Ineffective Assistance of Counsel
          In his second point of error, appellant contends that his trial counsel’s failure
to object to the State’s improper jury argument constituted ineffective assistance of
counsel.
          To show ineffective assistance of counsel, an appellant must demonstrate that
his counsel’s representation fell below an objective standard of reasonableness based
on prevailing professional norms, and that, but for counsel’s errors, there is a
reasonable probability the result of the proceeding would have been different. 
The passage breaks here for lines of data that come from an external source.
Computed values

GW (G0W0 from r²SCAN) run on thortveitite-type In₂Ge₂O₇, Co(Ge), 1 out of 8 finished: calculated widest band gap in the vicinity of the Fermi level = 3.345 eV, calculated electronic gap between occupied and empty levels = 3.345 eV [experimental value: undoped In2Ge2O7 (C2/m): band gap = 4.43 eV]
DSH run on Mg₂In₃GaO₈ (R3̄m, rhombohedral), neutral Ga(In), 56 atoms per supercell finished: calculated widest band gap in the vicinity of the Fermi level = 5.060 eV, calculated electronic gap between occupied and empty levels = 5.060 eV
TASK run on In₂SiS₃ (P1̄, triclinic), neutral S(In) (1-fold site), 36 atoms per supercell finished: calculated widest band gap in the vicinity of the Fermi level = 1.881 eV, calculated electronic gap between occupied and empty levels = 0.000 eV
HISS run on Ga₃Al₃P₅As (P2, monoclinic), neutral As(P) (site 3 of 3), 24 atoms per supercell finished: calculated widest band gap in the vicinity of the Fermi level = 2.353 eV, calculated electronic gap between occupied and empty levels = 2.353 eV
HSE06@PBE run on Cd₆S₅Se (Cm, monoclinic) finished: calculated widest band gap in the vicinity of the Fermi level = 1.833 eV, calculated electronic gap between occupied and empty levels = 1.833 eV
r²SCAN+rVV10 run on VP₂O₇ (P1, triclinic), Cl(O) (site 2 of 4), 1 out of 28 (remark: doubtful) finished: calculated widest band gap in the vicinity of the Fermi level = 1.754 eV
DD-RSH-CAM run on Ag₂TeS₃ (Cc, monoclinic) (remark: doubtful: the step to a band edge, which was taken from another method's bands, may not hold here) finished: calculated widest band gap in the vicinity of the Fermi level = 2.798 eV, calculated electronic gap between occupied and empty levels = 2.798 eV
HISS run on Ba2P7I (P21/m), S substituting for P (site 5 of 5), 1 in 28 finished: calculated widest band gap in the vicinity of the Fermi level = 1.257 eV, calculated electronic gap between occupied and empty levels = 1.257 eV, total spin moment per cell = 1 μB, largest atomic spin magnetic moment = 0.222 μB
MS-PBEl run on Fr₂PtTe₂ (Immm, orthorhombic), neutral V(Pt), 35 atoms per supercell finished: calculated widest band gap in the vicinity of the Fermi level = 0.606 eV, calculated electronic gap between occupied and empty levels = 0.164 eV
HSE06 hybrid DFT run on Ba₂WO₅ (Pnma, orthorhombic), Au(W), 1 out of 4 finished: calculated widest band gap in the vicinity of the Fermi level = 2.439 eV, calculated electronic gap between occupied and empty levels = 0.020 eV, total spin moment per cell = 1 μB, largest atomic spin magnetic moment = 0.409 μB [experimental value: undoped Ba2WO5 (Pnma): band gap = 3.9 eV (powder, UV-vis diffuse reflectance)]
HSE06 hybrid DFT run on V2FeNiSn2 (I-42d), neutral Ni vacancy, 24-atom cell finished: calculated widest band gap in the vicinity of the Fermi level = 0.500 eV, calculated electronic gap between occupied and empty levels = 0.500 eV
HSE06 hybrid DFT run on NiTaO₄ (I4₁md, tetragonal), neutral Hᵢ, 36 atoms per supercell finished: calculated widest band gap in the vicinity of the Fermi level = 0.943 eV, total spin moment per cell = 7 μB, largest atomic spin magnetic moment = 1.583 μB
r²SCAN+D3(BJ) run on Ga₂AsSb (P1, triclinic) finished: calculated widest band gap in the vicinity of the Fermi level = 0.507 eV, calculated electronic gap between occupied and empty levels = 0.507 eV [experimental value: GaAs0.5Sb0.5 (alloy, F-43m): band gap = 0.81 eV]
HSE06 hybrid DFT run on AlB₂N₃ (Pm, monoclinic) finished: calculated widest band gap in the vicinity of the Fermi level = 4.536 eV, calculated electronic gap between occupied and empty levels = 4.536 eV
r²SCANh run on SrCaTi₂O₆ (Pmc2₁, orthorhombic) finished: calculated widest band gap in the vicinity of the Fermi level = 3.595 eV, calculated electronic gap between occupied and empty levels = 3.595 eV
BEEF-vdW run on cubic double perovskite Sr₂AlNbO₆, Bi(Nb), 1 out of 4 finished: calculated widest band gap in the vicinity of the Fermi level = 1.913 eV, calculated electronic gap between occupied and empty levels = 1.913 eV
GAM run on Cr₂Si₂O₇ (C2/m, monoclinic), Ni(Cr), 1 out of 6 (remark: not the ground state) finished: calculated widest band gap in the vicinity of the Fermi level = 0.724 eV, calculated electronic gap between occupied and empty levels = 0.000 eV
HSEsol run on Cd₃ZnS₃Te (P3m1, trigonal), neutral Zn(Te), 32 atoms per supercell finished: calculated widest band gap in the vicinity of the Fermi level = 0.441 eV, calculated electronic gap between occupied and empty levels = 0.441 eV
HSE06 hybrid DFT run on ferroelectric LiNbO₃, Sc(Li), 1 out of 8 finished: calculated widest band gap in the vicinity of the Fermi level = 4.412 eV, calculated electronic gap between occupied and empty levels = 0.000 eV [experimental value: undoped LiNbO3 (trigonal, R3c): band gap = 4.0 eV]
DFT (PBEsol) run on PbCd₂STe₂ (P3m1, trigonal) finished: calculated widest band gap in the vicinity of the Fermi level = 0.705 eV, calculated electronic gap between occupied and empty levels = 0.705 eV
r2SCAN meta-GGA run on Ba2ZnReO6 (Fm-3m), La substituting for Ba, 1 in 8 finished: calculated widest band gap in the vicinity of the Fermi level = 1.907 eV, calculated electronic gap between occupied and empty levels = 0.000 eV
TPSS run on chalcopyrite AgGaS₂ finished: calculated widest band gap in the vicinity of the Fermi level = 1.236 eV, calculated electronic gap between occupied and empty levels = 1.236 eV [experimental value: band gap = 2.7 eV]
HSE06 hybrid DFT run on NaLi₂BiBr₆ (R3, rhombohedral) finished: calculated widest band gap in the vicinity of the Fermi level = 4.191 eV, calculated electronic gap between occupied and empty levels = 4.191 eV
DFT (PBEsol) run on InGaAl₃P₅ (Cm, monoclinic), neutral V(P) (site 4 of 5), 30 atoms per supercell (remark: doubtful: the moment doesn't fit the electron count, so bands are partly filled on this k-mesh) finished: calculated widest band gap in the vicinity of the Fermi level = 0.313 eV, calculated electronic gap between occupied and empty levels = 0.000 eV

Strickland v. Washington, 466 U.S. 668, 688, 694, 104 S. Ct. 2052, 2064-65, 2068
(1984); Hernandez v. State, 726 S.W.2d 53, 57 (Tex. Crim. App. 1986).  A
“reasonable probability” is defined as a probability sufficient to undermine
confidence in the outcome.  Thompson v. State, 9 S.W.3d 808, 813 (Tex. Crim. App.
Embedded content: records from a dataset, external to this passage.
First-principles data

AlAs5Ga3In2P in R3, No. 146 by DFT-r2SCAN -> mean electron mass 0.07 electron masses
Mo2V(001) in P21/m, No. 11, 14.9 Å thick by DFT-HSE06 -> computed band gap 0.00 eV
Cu5In4Ni3(10-10) in P-3m1, No. 164, 7.4 Å thick by DFT-PBEsol -> work function 4.45 eV
CoNbRu5Ta3 in Cm, No. 8 by DFT-r2SCAN -> energy of formation -0.30 eV per atom
Co2PtW in I-4m2, No. 119 by PBEsol+DMFT -> largest lasting moment of a d shell in the paramagnet 0.551 μB, largest instantaneous moment of a d shell 1.524 μB
Ba2PdZn3Ga4 in P-4m2, neutral Ga vacancy (site 1 of 3), 30-atom cell by DFT-r2SCAN -> density of states within about 0.4 eV of the Fermi level 0.452 states/eV per atom
AlCuTi(11-20) in P-6m2, No. 187, 10.5 Å thick by HSEsol -> computed band gap 0.00 eV
TaNbP2 in Pc by DFT-r2SCAN -> lattice constant a 4.712 Å, lattice constant b 9.424 Å, lattice constant c 6.176 Å
2H-vanadium diselenide, 2D slab, 2-layer slab by HSE06+D3(BJ) -> net moment 0.33 μB per atom
hexagonal cadmium telluride, Ga-on-Cd substitution (Ga_{Cd}), 1 out of 18 by HISS (remark: doubtful: the moment doesn't fit the electron count, so bands are partly filled on this k-mesh) -> computed widest gap near the Fermi level 1.256 eV, computed gap between filled and empty levels 0.000 eV, net spin moment of the cell 0.750 μB, largest spin moment on one atom 0.196 μB [experimental value: CdTe (P63mc): band gap 1.47 eV (film, UV-Vis absorption)]
Al2As2Ga3N3 in C2, No. 5 by DFT-HSE06 -> computed band gap 2.03 eV
Al2GaP3 in P31m, No. 157 by DFT-HSE06 -> computed band gap 2.38 eV
CuAgNb2O6 in P21 by SG4 -> mean electron mass 0.77 electron masses
GaNiSc2 in P4/mmm, No. 123 by BEEF-vdW -> density of states within about 0.4 eV of the Fermi level 0.671 states/eV per atom
PdCuZnAl, (110) film, about 11 Å thick, with Sn for the outermost Al by DFT-r2SCAN -> work function 4.52 eV
Al2C2Ta3Zr(11-20) in P3m1, No. 156, 7.8 Å thick by vdW-DF3-opt2 -> density of states within about 0.2 eV of the Fermi level 0.602 states/eV per atom
Co2MoRh(11-20) in P3m1, No. 156, 6.6 Å thick by DFT (LDA) -> net moment 0.81 μB per atom
HfS4Sn in Pmc21, No. 26, 2D slab, 3-layer slab by vdW-DF-cx -> ionization potential 6.46 eV
Fe6P4Zr in P-6m2, No. 187, neutral Fe vacancy defect (Vac_{Fe}) (12-fold site), simulation box of 33 atoms by DFT-HSE06 -> density of states within about 0.4 eV of the Fermi level 0.273 states/eV per atom
MoPRh(010) in Pnma, No. 62, 3.9 Å thick by DFT-r2SCAN -> computed band gap 0.00 eV
vanadium nitride in I41md, No. 109, Pb-on-vanadium substitution (Pb_{V}), 1 out of 18 by DFT-PBEsol (remark: doubtful: the moment doesn't fit the electron count, so bands are partly filled on this k-mesh) -> net spin moment of the cell 0.625 μB, largest spin moment on one atom 0.163 μB
cadmium oxide in I4/m, No. 87, neutral Cd vacancy defect (Vac_{Cd}), simulation box of 24 atoms by LAK -> net spin moment of the cell 2 μB, largest spin moment on one atom 0.696 μB
Ge6Ta2W in C222, No. 21, Ga-on-Ge substitution (Ga_{Ge}) (next to 5 Ge, 2 Ta and 3 W), 1 out of 24 by PET-OMAD-S (machine-learned potential) -> substitution energy -0.22 eV
FeTi2(001) in I4/mmm, No. 139, 9.4 Å thick by DFT-PBEsol -> density of states within about 0.2 eV of the Fermi level 1.163 states/eV per atom, spin polarisation near the Fermi level -11.94 %, largest spin moment on one atom 0.414 μB
HfFeGe in P4/nmm, (001) surface, 12.4 Å film by DFT-HSE06 -> density of states within about 0.2 eV of the Fermi level 0.346 states/eV per atom
NbS3TeW in Pm, No. 6 by HSE06+D3(BJ) -> density of states within about 0.4 eV of the Fermi level 0.297 states/eV per atom
NiB4 in R-3m, (11-20) surface, 8.7 Å film by DFT-HSE06 -> density of states within about 0.2 eV of the Fermi level 0.138 states/eV per atom
Au2SnY2 in P42/mnm, No. 136, neutral Au interstitial (Au_{i}), 40-atom cell, chemical potentials of the pure elements by DFT-r2SCAN -> defect formation energy 0.22 eV
Nb2Ru5Ti3 in P4/mmm, No. 123 by PET-OMat-S (machine-learned potential) -> volume 15.2 Å³ per atom
Cl6In2RbSc in R3, No. 146, neutral Sc-on-In antisite (Sc_{In}) (site 2 of 2), 40-atom cell, chemical potentials of the pure elements by DFT-PBEsol -> defect formation energy -1.12 eV
MgHf2C in R-3m, (11-20) surface, 6.5 Å film by DFT-HSE06 -> computed band gap 0.00 eV
Nb2PtTe6 in C2/m, No. 12, 2D slab, 2-layer slab by r2SCAN+rVV10 -> mean distance to the nearest neighbour 2.714 Å, height between the outermost atoms 11.03 Å, mean spacing of the layers 6.809 Å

1999).  It is appellant’s burden to prove a claim of ineffective assistance of counsel
by a preponderance of the evidence.  Thompson, 9 S.W.3d at 813; McFarland v.
State, 845 S.W.2d 824, 843 (Tex. Crim. App. 1992).  Appellant must satisfy both
prongs of the Strickland test, or the claim of ineffective assistance will fail. 
Strickland, 466 U.S. at 697, 104 S. Ct. 2052; Garcia v. State, 57 S.W.3d 436, 440
(Tex. Crim. App. 2001).
          In an effort to satisfy the second prong of the Strickland test, appellant argues
that “the jury might have assessed a different punishment if the prosecutor had not
suggested that appellant had unnecessarily invoked his right to trial.”  Appellant does
not argue that the jury would have found him “not guilty” or explain how his
punishment might have been different.  The record reflects that the State’s improper
argument was not made during the punishment phase of the trial.  Moreover, the
record indicates that the jury found that appellant was previously convicted of a
felony and was not eligible for probation, and that the range of punishment was
confinement for 15 to 99 years or life.  Appellant has failed demonstrate how, in
reasonable probability, the result of his trial would have been different but for his trial
counsel’s alleged ineffectiveness.
          We overrule appellant’s second point of error.
 

Conclusion
          We affirm the judgment of the trial court.
 
 
                                                                        Terry Jennings
                                                                        Justice

Panel consists of Justices Taft, Jennings, and Hanks.

Do not publish.  Tex. R. App. P. 47.2(b).